Updated: Aug 14, 2019

“Debris is a great mixture of vintage ['ramp] and this ambient one of the Doombient series”

1 Rails 4:35 2 Skeletarl 13:50   3 Girders 2:30 4 Wreckage 4:20 5 Pieces 5:08 6 Debris 7:08 7 Coventried 4:19  8 Hamburgised 5:32 9 Dresdened 2:54 10 Bridges 8:35 11 Slow Corrosion 13:52   12 Residual Oxide 3:26 DOOMBIENT.MUSIC (CD 76:08)

(Dark ambient, Berlin School) (V.F.)

A heavy corrosive wave envelops the introduction of Rails, whose wheels send an ocher vapor spreading a strange cosmic aura in an industrial universe. Recorded in the turmoil of a stormy separation with the other half of ['ramp']; Frank Makowski, DEBRIS will have taken almost 3 years to see the light of day. The result is an album that combines the obscure heaviness of ['ramp] with stormy sequencer movements that are surprisingly violent after a series of ambient albums by the German duo.

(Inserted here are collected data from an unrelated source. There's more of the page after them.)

PET-MAD-S 1.6 (machine-learned potential) predicts that NiAs-type aluminum arsenide in P6_3/mmc has a lowest zone-centre optic mode frequency (negative when imaginary) of 156.6 cm⁻¹. hybrid DFT (HSE06) predicts that YAg2In in Fm-3m has a volume per atom of 21.2 Å³ per atom. In the lab, it shows a volume of 20.66 Å³/atom (diffraction). DFT (PBEsol) predicts that K2CdSiS4 in C2 (remark: doubtful: it relaxed to a cell whose proportions differ from the given one's by over 8%) has a ΔEf of -1.00 eV atom⁻¹. DFT (PBEsol) predicts that AlCu2Ag in P4/mmm has a lowest zone-centre optic mode frequency (negative when imaginary) of 90.48 cm⁻¹. DFT (PBEsol) predicts that Ni5Ir in Cmmm (remark: without LO-TO splitting) has an ω_max(Γ) of 281 cm⁻¹. PET-OMAD-S (machine-learned potential) predicts that PMCA copper zinc tin sulfide has a lowest zone-centre optic mode frequency (negative when imaginary) of 66.78 cm⁻¹. hybrid DFT (HSE06) predicts that ScHf2Ir3 in P4/mmm has a density of electronic states g(E) within roughly 0.2 eV on either side of the Fermi level of 0.393 states/eV per atom, an isotropic shear modulus μ (Hill approximation) of 93.33 GPa, an E_VRH of 241.7 GPa, an elastic stiffness constant C11 of 349.2 GPa, an elastic stiffness constant C12 of 96.20 GPa and an elastic stiffness constant C13 of 140.0 GPa. DFT (PBEsol) gives LaLiTe2 in P-3m1 a compression modulus of 30 GPa. DFT (r2SCAN) gives Zr2CO in R-3m a phonon-limited basal-plane resistivity at 300 K of 12.98 μΩ-cm, a c-axis resistivity due to electron-phonon scattering at 300 K of 43.86 μΩ-cm, a total EPC strength λ of 0.474 and an electronic MFP λe (T = 300 K) of 7.561 nm. MACE-MPA-0 (machine-learned potential) predicts that AgNaS in P4/nmm (remark: without LO-TO splitting) has an ω_max(Γ) of 242 cm⁻¹. M05-2X predicts that YCd2SbO6 in R3 has a calculated band-gap energy of 6.94 eV. r²SCAN+D3(BJ) predicts that ScHBrI in P6_3mc has a volume per atom of 21.5 Å³ per atom. PET-MAD-S 1.6 (machine-learned potential) predicts that ordered InP0.25As0.25Sb0.5 in Amm2 has a compression modulus of 51 GPa. DFT (r2SCAN) predicts that bct Si in I4/mmm (at 6 GPa) has a calculated band-gap energy of 0.18 eV. As measured, Si (diamond cubic, Fd-3m) at ambient pressure has a band gap of 1.12 eV (300 K, absorptance spectroscopy with Tauc analysis). DFT (r2SCAN) predicts that Ta5Mo in P-1 has a volume per atom of 17.6 Å³ per atom. hybrid DFT (HSE06) predicts that CdRb2F2Br2 in I4/mmm has a ΔEf of -2.11 eV atom⁻¹. DFT (LDA) predicts that LiNbO2 in P63/mmc (remark: doubtful: it includes the strain energy of another functional's geometry) has a ΔEf of -2.77 eV atom⁻¹. DFT (PBEsol) predicts that ordered Cs1.5Na0.5Mo0.5W0.5O4 in P3m1 ((0001) biaxial strain, ε = +0.5%) has a lowest zone-centre optic mode frequency (negative when imaginary) of 25.16 cm⁻¹, a mean electronic dielectric constant ε∞ of 2.884, a n∞ (orientational average) of 1.698 and a refractive index difference ne − no of 0.041. PET-OMAD-S (machine-learned potential) gives PbZnAg2S2Te2 in Fmm2 a compression modulus of 44 GPa. MACE-MPA-0 (machine-learned potential) gives ordered Al0.8Ga0.2 in I4/m (in the unit cell of Al4Si) (remark: without LO-TO splitting) an ω_max(Γ) of 270 cm⁻¹. HSE12s gives Ca3Fe2PbO9 in P-3m1 (on the lattice of Ba3Fe2PbO9) a total magnetic moment per atom of 0.53 μB/atom. DFT (r2SCAN) gives CuZn in P-6m2 a volume per atom of 12.5 Å³ per atom. Experiment gives CuZn (Pm-3m) a volume of 12.77 Å³/atom (diffraction). DFT (r2SCAN) gives Zr4N3 in R-3m a calculated band-gap energy of 0.00 eV. SG4 gives Mg2SiGeP4 in I-4 a Debye temperature from elastic constants of 397.0 K. vdW-DF3-opt1 predicts that MgZn2S3 in I-4m2 (at 2 GPa) has a volume per atom of 19.8 Å³ per atom. HSE06+D3(BJ) predicts that TiReSSe3 in P3m1 has a calculated band-gap energy of 0.00 eV. AM05 gives Ni5Mn in Cmmm (remark: doubtful: it includes the strain energy of another functional's geometry) a ΔEf of -0.03 eV atom⁻¹. AM05 predicts that AlLaF6 in Fm-3m has a ΔEf of -3.79 eV atom⁻¹. DFT (PBEsol) predicts that nickel trifluoride (NiF3) in Pm-3m (in the unit cell of TiF3) has a Fermi-surface average of vF of 1.674 10⁵ m/s and a spin polarisation near the Fermi level of -76.92 %. sX-LDA predicts that SnCdCuAgSe2S2 in P1 has a calculated band-gap energy of 0.84 eV. DFT (PBEsol) predicts that MoSrF6 in I4/m (+2% strain applied along the [110] axis) (remark: without LO-TO splitting) has an ω_max(Γ) of 624 cm⁻¹. DFT (PBEsol) predicts that Rb2InBiBr6 in R3 has an elastic stiffness constant C33 of 14.60 GPa, an elastic stiffness constant C44 of 8.27 GPa, an ω_max(Γ) of the simulation cell of 145.5 cm⁻¹, a VRH Poisson's ratio of 0.358, a polycrystalline P-wave velocity of 2.270 km s⁻¹ and a polycrystalline transverse sound velocity of 1.068 km s⁻¹.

Calculations on the (101) surface of Mg2Zn [I4/mmm] (9.3 Å film) with DFT-PBE yield a work function of 3.70 eV.

Calculations on Pb₄SeSTe₂ [P2/m] with r²SCAN+rVV10 yield a calculated band gap of 0.69 eV.

With RPBE, we obtain for a lead dopant on an aluminum site in rhombohedral In$_{2}$AlGaO$_{6}$ [R3] (1 out of 4) (remark: doubtful: it includes the strain energy of another functional's geometry) a substitution energy of 6.44 eV.

Calculations on a sheet of Sn$_{3}$S$_{2}$Te$_{3}$Se with hybrid DFT (HSE06) (remark: doubtful) yield an electron affinity of 5.18 eV.

With MACE-MPA-0 (machine-learned potential), we obtain for the neutral magnesium self-interstitial in tetragonal Mg$_{3}$S$_{2}$Se [I$\bar{4}$m2] (pure-element reservoirs, 30-atom supercell) a formation energy of 1.70 eV.

With DFT-PBEsol, we obtain for tetragonal MoGeSi(100) [I4mm] (8.2 Å thick film) a work function of 4.80 eV.

With DFT-PBE, we obtain for the (001) surface of rock-salt NbC [Fm-3m] (9.0 Å film) a surface energy of 1.41 J/m². Experimentally, NbC (Fm-3m) has a mean surface energy of 2.35 J/m².

With PBE+D3(BJ), we obtain for monoclinic WReS$_{2}$TeSe [Pm] a density of states within about 0.4 eV of the Fermi level of 0.408 states/eV per atom.

Calculations on matteuccite (NaH$_{3}$SO$_{5}$) with DFT (r2SCAN) yield a mean distance from S to its 4 nearest neighbours of 1.490 Å.

With DFT-PBE, we obtain for cubic BaSrPb$_{6}$ [Fm$\bar{3}$m] an elastic Debye temperature of 152.3 K. Measurements on Ba0.5Sr0.5Pb3 (alloy, P63/mmc) find a Debye temperature of 127 K (calorimetric, low-temperature Cp/T against T^2 fit).

Calculations on trigonal In$_{6}$SbAs$_{2}$P$_{3}$(10$\bar{1}$0) [P31m] (19.5 Å thick film) with DFT-PBE yield an ionization potential of 4.79 eV.

With DFT (r2SCAN), we obtain for hexagonal Ta$_{2}$VN$_{3}$ [P$\bar{6}$] (remark: doubtful) a density of states within about 0.4 eV of the Fermi level of 0.276 states/eV per atom.

Calculations on orthorhombic Zr$_{3}$CN$_{2}$(010) [Immm] (6.9 Å thick film) with DFT-PBE yield a density of states within about 0.2 eV of the Fermi level of 0.304 states/eV per atom.

With DFT-PBE, we obtain for cubic ZrNi$_{5}$ [F$\bar{4}$3m] (remark: doubtful) a density of states within about 0.4 eV of the Fermi level of 1.166 states/eV per atom.

With PET-OMat-S (machine-learned potential), we obtain for a neutral zirconium-on-titanium antisite in trigonal HfZrTiN$_{3}$ [P3m1] (pure-element reservoirs, 24-atom supercell) a formation energy of 0.02 eV.

Calculations on rhombohedral Y$_{4}$AgHg$_{2}$In(11$\bar{2}$0) [R$\bar{3}$m] (10.3 Å thick film) with DFT-PBEsol yield a work function of 3.60 eV.

With PBE+D3(BJ), we obtain for a sheet of monoclinic SnPtSe$_{4}$ [C2/m] (1-layer-thick film) a cleavage energy of 0.43 J/m².

With PET-MAD-S 1.6 (machine-learned potential), we obtain for trigonal Al$_{2}$AsSb(11$\bar{2}$0) [P3m1] (6.3 Å thick film) a surface energy of 0.63 J/m².

Calculations on a silicon dopant on an aluminum site in orthorhombic GaAl$_{2}$As$_{3}$ [Imm2] (dopant: Si, 10%) with DFT-PBEsol yield a lattice constant a of 4.011 Å, a lattice constant b of 12.10 Å, a lattice constant c of 5.666 Å, a mean distance from the doped site to its 4 nearest neighbours of 2.404 Å and a change in volume per atom of -0.331 %.

Calculations on LiNbO3-type magnesium metatitanate [R3c] with DFT-PBEsol yield a formation energy of -3.06 eV per atom. Experimentally, MgTiO3 (geikielite, R-3) has a formation enthalpy of -375.8 kcal/mol.

With DFT-PBE, we obtain for the (010) surface of Zn4S2SeTe [Cm] (10.1 Å film) an electron affinity of 3.77 eV.

With DFT (LDA), we obtain for tetragonal Fe$_{12}$Pt$_{2}$SiGe [I4/mmm] a net magnetic moment of 1.70 μB per atom.

With r²SCAN+rVV10, we obtain for the (0001) surface of ilmenite-type LiNbO3 [R-3] (4.7 Å film) an ionization potential of 6.91 eV.

Calculations on a neutral missing aluminum atom in tetragonal Cu$_{3}$Al [P4/mmm] (simulation box of 32 atoms) with DFT-PBE yield a mean outward shift of the defect site's first shell of neighbours of -0.030 Å and a largest shift of a host atom of 0.037 Å.

Calculations on Be4NiSi [F-43m] with DFT-PBE (remark: doubtful) yield a density of states within about 0.4 eV of the Fermi level of 0.248 states/eV per atom.

With PBE+D3(BJ), we obtain for monoclinic Mg$_{2}$ZnSi$_{3}$N$_{6}$ [Cm] a mean electronic relative permittivity of 5.102.

With DFT (LDA), we obtain for the (10-10) surface of 2H-CuGaO2 [P63/mmc] (12.7 Å film) a surface energy of 0.98 J/m².

With DFT (LDA), we obtain for the (110) surface of rock-salt HfC [Fm-3m] (14.5 Å film) a density of states within about 0.2 eV of the Fermi level of 0.315 states/eV per atom.

With DFT-PBEsol, we obtain for monoclinic HfSnS$_{4}$ [P2$_{1}$] a hole mass (harmonic mean over directions) of 1.129 m_e, a shear modulus (Hill average) of 29.71 GPa, a Young's modulus (Hill average) of 79.39 GPa, a Poisson's ratio (Hill average) of 0.336 and a longitudinal speed of sound in a polycrystal of 4.650 km/s.

With GW (G0W0@PBE), we obtain for cubic MgZn$_{3}$O$_{4}$ [Pm$\bar{3}$m] a calculated band gap of 2.84 eV. In the lab, MgZn3O4 (alloy, P63mc) shows a band gap of 3.83 eV (film, optical absorption).

Calculations on cubic TiV$_{3}$Co$_{8}$Sn$_{4}$ [Pm$\bar{3}$m] with WC (remark: doubtful: the smearing may have much effect on the result) yield a net magnetic moment of 0.67 μB per atom.

With DFT-PBE, we obtain for the (001) surface of Na4OBr2 [I4/mmm] (21.8 Å film) (remark: doubtful: the cell may not be fully relaxed) an ionization potential of 4.19 eV.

Following the strikes of wheels of Rails, which ends its road in metallic percussions, Skeletarl gropes its way through into oozing darkness with a line of arrhythmic bass. An explosion of sound violence is coming. She is latent and vociferous with spectral murmurs and fluttering percussions scattered over a hesitant movement of rhythm, as in a roller coaster struggling to pull its carts. With its corrosive reverberations and its industrial environment, Skeletarl plunges us into a heavy and violent universe where resonances eat up the eardrums on a strangely vague rhythm whose essence is drawn from the dark depths of Redshift. This title perfectly depicts the harsh and metallic atmosphere that dominates this last release of ['ramp] with its sinuous movement that sneak through the meanders of lifeless lanes while chewing the walls of metal sheet of its sharp claws to feed itself of twisted and screaming metal. From Girders to Residual Oxide, ['ramp] passes through all the underground levels to offer a carnage sound, sometimes static and sometimes animated by a sequenced rhythm, whose throbbing curves are swallowed by the terrifying passages of a dilapidated factory. It's ['ramp'], but it's also Stephen Parsick who likes humid concrete atmospheres. A Stephen Parsick who also exploits sequencer movements of an exhilarating heaviness and equivalent speed as on Wreckage where the drum is rolling on barrels of contaminated oil and get intermingle with a sound universe stripping of screaming sequences. Sequences that get melt with the sizzled light of Pieces to continue pulsing in a drifting industrial world before sliding on the ball bearings of the title-track that simply pulls the metal out of sliding towers before the heaviness of Coventried and Hamburgised are completing the demolition work. Cast in hardened steel and in one long segmented piece of 12 tracks, DEBRIS offers few ambient moments. These moments of tranquility can be found in Dresdened and its long, atonal breaths which are circulating among debris in a factory yard. Although heavy and incredibly sinister, Slow Corrosion hiccups of its heavy sequences whose random migrations pulsate heavily under metallized percussions that flutter on the spot. Its movement is as sinister as Skeletarl but doesn't explode and retains the oscillatory linearity of a large hungry turtle ruminating on its appetite until the last caustic puffs of Residual Oxide.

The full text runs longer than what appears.